Scheme provides many different ways of enclosing lists (parentheses, square brackets, etc.) We will only test code that uses parentheses. None of our test code will use square brackets. You can write your tokenizer and later parts of the project to only work on parentheses. That said, of you wish your project to also work on square brackets, it isn't that hard of an extension. If you think you want to go that way, you'll need to make sure that you tokenize parentheses and brackets differently.

Some parting hints

I suppose it is theoretically possible to code this assignment up so that it produces precisely the right output, but without actually storing the data in a list. Don't do that; perhaps that might be easier to get results on this portion of the project, but it will leave you in a useless position to continue for the next portion.

There are many different ways of reading input files. I found it most useful to use the functions fgetc and occasionally ungetc. Look those up. They're more useful than fscanf.

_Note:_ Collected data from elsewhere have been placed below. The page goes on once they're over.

Within r2SCAN, Sc2In3AlN6 (Fmmm) (+0.75% shear strain between [010] and [001]) is found to have an electron effective mass m* of 0.16 m_e.
AuScO<sub>2</sub> (P6<sub>3</sub>/mmc) was studied in PBEsol (remark: doubtful), where its electron effective mass m* equals 0.62 m_e.
Within r²SCAN+SOC, wurtzite MgTe (P63mc) (+3% biaxial strain in the (10-10) plane) is found to have an electron effective mass m* of 0.19 m_e.
Within r2SCAN, ScBiAl<sub>2</sub>O<sub>6</sub> (R3) (+2% biaxial strain parallel to (0001)) is found to have an electron effective mass m* of 0.61 m_e.
Hf2ZrTiS8 (P-42m) (at 10 GPa) was studied in PBE (remark: doubtful), where its electron effective mass m* equals 0.24 m_e.
Within PBE, K<sub>2</sub>LaScTe<sub>4</sub> (C2/m) (remark: doubtful) is found to have an electron effective mass m* of 0.61 m_e.
Within optB88-vdW, InAl<sub>3</sub>P<sub>2</sub>As<sub>2</sub> (P3m1) (with the lattice vectors of GaAl<sub>3</sub>P<sub>2</sub>As<sub>2</sub>) is found to have an electron effective mass m* of 0.34 m_e.
ordered Hf<sub>0.5</sub>Ti<sub>0.5</sub>Cl<sub>4</sub> (P2) was studied in r2SCAN (remark: doubtful), where its electron effective mass m* equals 5.27 m_e.
Within PBEsol, ordered Sn<sub>0.125</sub>Si<sub>0.875</sub>C (Pm) is found to have an electron effective mass m* of 0.35 m_e.
Within WC, MgLiP (P-62m) (remark: doubtful: the gap is so narrow that the bands may be inverted) is found to have an electron effective mass m* of 0.30 m_e.
Within PBE+D3(BJ), PbHgZn<sub>6</sub>S<sub>8</sub> (P3m1) (with the lattice vectors of CdHgZn<sub>6</sub>S<sub>8</sub>) is found to have an electron effective mass m* of 0.98 m_e.
CdZn4S5 (P3m1) (+2% biaxial strain in the (0001) plane, other dimensions held) was studied in r2SCAN, where its electron effective mass m* equals 0.21 m_e.
MgSnO<sub>2</sub> (P4mm) (with the lattice vectors of CdSnO<sub>2</sub>) was studied in LDA (VWN), where its electron effective mass m* equals 0.53 m_e.
YSc<sub>2</sub>AlN<sub>4</sub> (Cccm) was studied in PBEsol (remark: doubtful), where its electron effective mass m* equals 0.20 m_e.
La<sub>2</sub>ScAlO<sub>6</sub> (Fm-3m) was studied in PBE, where its electron effective mass m* equals 0.60 m_e.
Zn5S3Te2 (C2) (+1% uniaxial strain along [010]) was studied in PBEsol, where its electron effective mass m* equals 0.12 m_e.
Within r2SCAN, Sr2OCl2 (Cmmm) is found to have an electron effective mass m* of 0.62 m_e.
Within PBE, cubic perovskite PbHfO<sub>3</sub> is found to have an electron effective mass m* of 0.28 m_e.
ordered Ge<sub>0.75</sub>Si<sub>0.25</sub>O<sub>2</sub> (P2/m) was studied in PW91, where its electron effective mass m* equals 0.26 m_e.
cubic AlF<sub>3</sub> (-2% biaxial strain parallel to (001)) was studied in LDA, where its electron effective mass m* equals 0.57 m_e.
Within mBJ, Zn<sub>7</sub>S<sub>4</sub>Se<sub>3</sub> (R3m) is found to have an electron effective mass m* of 0.24 m_e.
ordered In<sub>0.5</sub>Al<sub>0.5</sub>Sb (P3m1) (uniaxial [11-20] strain of +1%) was studied in PBEsol, where its electron effective mass m* equals 0.04 m_e.
Within rev-vdW-DF2, NbVO5 (Cm) (-1.5% biaxial strain in the (001) plane) is found to have an electron effective mass m* of 1.48 m_e.
Within PBE, ordered In<sub>0.5</sub>Ga<sub>1.5</sub>O<sub>3</sub> (Cm) (external pressure of 12 GPa) is found to have an electron effective mass m* of 0.23 m_e.
CsCuMoS<sub>4</sub> (F-43m) was studied in PBEsol, where its electron effective mass m* equals 1.08 m_e.
SnGeTi2O8 (Pmmm) (-0.8% strain applied along the [001] axis) was studied in PBEsol, where its electron effective mass m* equals 0.53 m_e.
YSc<sub>4</sub>AlN<sub>6</sub> (C2) was studied in PBE (remark: doubtful), where its electron effective mass m* equals 0.26 m_e.
Within LAK, Mg<sub>2</sub>CdZn<sub>5</sub>O<sub>8</sub> (Cm) is found to have an electron effective mass m* of 0.26 m_e.
A two-dimensional (2D) nanosheet of PbI<sub>2</sub> was studied in PBE, where its electron effective mass m* equals 0.26 m_e.
A two-dimensional (2D) nanosheet of SiF<sub>4</sub> was studied in r²SCAN+SOC, where its electron effective mass m* equals 0.62 m_e.
A two-dimensional (2D) nanosheet of GeSb<sub>2</sub>STe<sub>3</sub> (+3% in-plane uniaxial strain perpendicular to the shortest lattice vector, other dimensions fixed) was studied in PBEsol, where its electron effective mass m* equals 0.14 m_e.
19H-SiC was studied in r2SCAN, where its electron effective mass m* equals 0.40 m_e. Measurements on SiC (phase not stated) find an electron mass of 0.6 m_e.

The heart of your code will be your tokenize function, which reads the file and returns a list of Values. Here's a rough sketch of what that function might look like:

Value *tokenize() {
    char charRead;
    Value *list = makeNull();
    charRead = fgetc(stdin);

    while (charRead != EOF) {

        if (charRead == .....) {
            ...
        } else if (charRead == ......) {
            ...
        } else {
            ...
        }
        charRead = fgetc(stdin);
    }

    Value *revList = reverse(list);
    return revList;
}

What to submit

Push all of your code into your git repository. Your submitted files should be exactly what you checked out, but also with a file named tokenizer.c. Your Makefile may have changed if you modified it to work with my binaries. If you did this, add a readme.txt file explaining what you did.

You should also include in your submission a collection of at least 4 pairs of test files. (More is better! The sooner you get your tokenizer totally right, the sooner you'll get the rest of your project right!) Each pair of files should be named tokenizer-test.input.XX and tokenizer-test.output.XX, where XX is a test number. It should be the case that if I run the following command then I get no output:

./tokenizer < tokenizer-test.input.XX | diff tokenizer-test.output.XX -

When we test your code for grading purposes, we will use our own set of test files which we will run using exactly the same command as described above. Test carefully.

Your code should have no memory leaks or memory errors when run on any input (correct or incorrect) using valgrind. We will be checking this as well during grading.

Remember, you can test your code in valgrind this way:

./valgrind.sh < tokenizer-test.input.XX

Have fun tokenizing!